Let’s say I have layer TOP and BOT and BOT just contains a wallpaper. I clear TOP to 0,0,0,0 and then draw an opaque triangle texture on it. Now to composite I draw TOP normally, as long as I replicate the triangle’s alpha values into TOP.
Suppose I scale the triangle a bit so it’s linear filtered. Now what we will run into is texels (perhaps 1,1,1,0) from outside the triangle texture getting incorporated into the filtering. You have to use premultiplied alpha to fix that (a 1,1,1,0 pixel will be come 0,0,0,0 after multiplying rgb *= a). This is well-known. I just wanted to get it out of the way and make you visualize the fuzzy-edged alpha values that will get produced by this.
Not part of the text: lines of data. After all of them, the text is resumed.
Relaxed structures: AlAs0.6875P0.3125/Al0.8125Ga0.1875As on GaAs(001)

Each layer is strained to the substrate's lattice, and an alloy is one quasirandom cell.

A superlattice of the two layers (Al43As42Ga5P6), relaxed in r2SCAN:
96
Lattice="7.9917 0 0 0 7.9917 0 0 0 33.6756" pbc="T T T"
Al 4.001 3.994 0.648
Al 7.988 3.996 0.647
Al 4.037 0.001 0.694
Al 7.951 0 0.692
As 1.996 0.001 2.074
P 5.996 0.002 2.061
As 1.997 3.995 2.055
As 5.996 3.994 2.058
Al 5.995 1.956 3.432
Al 5.998 6.035 3.425
Al 1.997 2.006 3.481
Al 1.994 5.985 3.475
As 4.012 2.002 4.871
As 7.976 2.002 4.875
As 4.012 5.99 4.853
As 7.975 5.99 4.873
Al 7.989 -0.001 6.277
Al 4.045 4.006 6.29
Al 7.941 3.997 6.306
Al 3.999 7.982 6.26
As 2.006 4.006 7.67
P 5.985 4.006 7.674
As 2.006 7.982 7.674
As 5.986 7.983 7.676
Al 5.952 2.041 9.022
Al 2.042 1.995 9.068
Al 2.001 5.997 9.103
Al 5.99 5.953 9.058
P 4.013 1.999 10.406
As 7.977 1.998 10.404
P 4.011 5.993 10.404
P 7.976 5.994 10.402
Al 4 3.999 11.718
Al 4.046 7.988 11.735
Al 7.988 4.04 11.755
Al 7.941 7.949 11.772
As 2.007 4.004 13.14
As 5.984 4.004 13.146
As 2.008 7.984 13.118
P 5.983 7.983 13.135
Al 1.997 1.992 14.534
Al 5.993 1.953 14.501
Al 2.008 6 14.549
Al 5.982 6.038 14.517
As 4.004 1.984 15.935
As 7.981 1.987 15.933
As 7.983 6.005 15.935
As 4.003 6.008 15.955
Al 7.983 3.997 17.338
Al 0 0 17.363
Al 3.995 0.004 17.374
Ga 4.005 3.993 17.351
As 1.996 0.002 18.78
As 5.995 0.006 18.779
As 1.992 3.993 18.757
As 6 3.991 18.773
Al 1.997 2.004 20.187
Al 5.994 2 20.197
Al 1.998 5.988 20.18
Ga 5.992 5.992 20.187
As 0.002 2 21.606
As 3.993 1.997 21.604
As 0.004 5.992 21.603
As 3.991 5.996 21.602
Al 0 0 23.019
Al 3.997 0 23.022
Ga 3.997 3.997 23.021
Al 7.99 3.996 23.017
As 5.993 0 24.438
As 1.994 3.997 24.436
As 5.997 3.996 24.437
As 1.999 7.99 24.436
Al 1.999 1.999 25.85
Al 5.992 2 25.852
Al 2 5.992 25.851
Al 5.992 5.991 25.852
As 0 2 27.267
As 3.995 1.997 27.267
As 0.001 5.991 27.265
As 3.995 5.994 27.267
Al 0.005 3.998 28.683
Ga 3.993 3.996 28.691
Al 0.001 7.99 28.678
Al 3.995 7.99 28.683
As 1.998 0 30.093
As 5.995 0.003 30.09
As 1.994 3.995 30.117
As 5.999 3.992 30.099
Al 1.998 1.985 31.522
Al 5.994 1.994 31.513
Al 2.001 6.006 31.517
Ga 5.992 5.996 31.508
As 4.002 1.985 32.931
As 7.986 1.987 32.93
As 4 6.006 32.935
As 7.989 6.006 32.931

If we had a white triangle, we may end up with (0.5,0.5,0.5,0.5) at the edge (with premultiplied alpha, that’s a half-transparent full-white).
When this is drawn normally onto BOT, everything still works normally.
Now, let’s draw a big red semitransparent box over all that. Let’s do it at alpha=0.1 … now what should the alpha values be where the semitransparent box overlays the fuzzy edges in the triangle? We have 0.5 alpha clashing with 0.1 alpha. Do you want to to multiply them? That’s wrong… it suggests we now have an alpha of 0.05 which is basically invisible. The art on TOP should have produced higher alpha values. Do you want to add them? You’ll exceed 1.0 at some point. Addition/subtraction isn’t logical and it won’t work.
There’s not a lot you can do with the ROP (blending) units on the GPU so you may be tempted to go to the shader. But there’s no such thing as a free lunch… you can’t just do what amounts to blending on the shader without losing something, and it turns out that’s performance. GPUs just aren’t meant to do this. Maybe you know a way to do it with a cutting edge GPU and API, but: I doubt it, and there’s still no way it’s as fast as if you used the very old GPU programming models that were designed to be efficient from the outset. And anyway you still have to figure out the math!
In theory, if we weren’t compositing, after drawing the triangle edges we would have something like this:
WALLPAPER * 0.5 + TRIANGLE * 0.5
and after drawing the box we would have
(WALLPAPER * 0.5 + TRIANGLE * 0.5) * 0.9 + BOX * 0.1
-> WALLPAPER * 0.45 + TRIANGLE * 0.45 + BOX * 0.1
We note that the wallpaper represents the BOT layer and so when we composite (using only the information created while rendering TOP) we need to end up with a TOP alpha of 0.55 in order to blend the layers correctly. So somehow we need to end up with an 0.55. In particular we needed to get:
0.55 = 1.0 - 0.5 * (1-0.1)
dest_alpha = 1.0 - dest_alpha * (1-src_alpha)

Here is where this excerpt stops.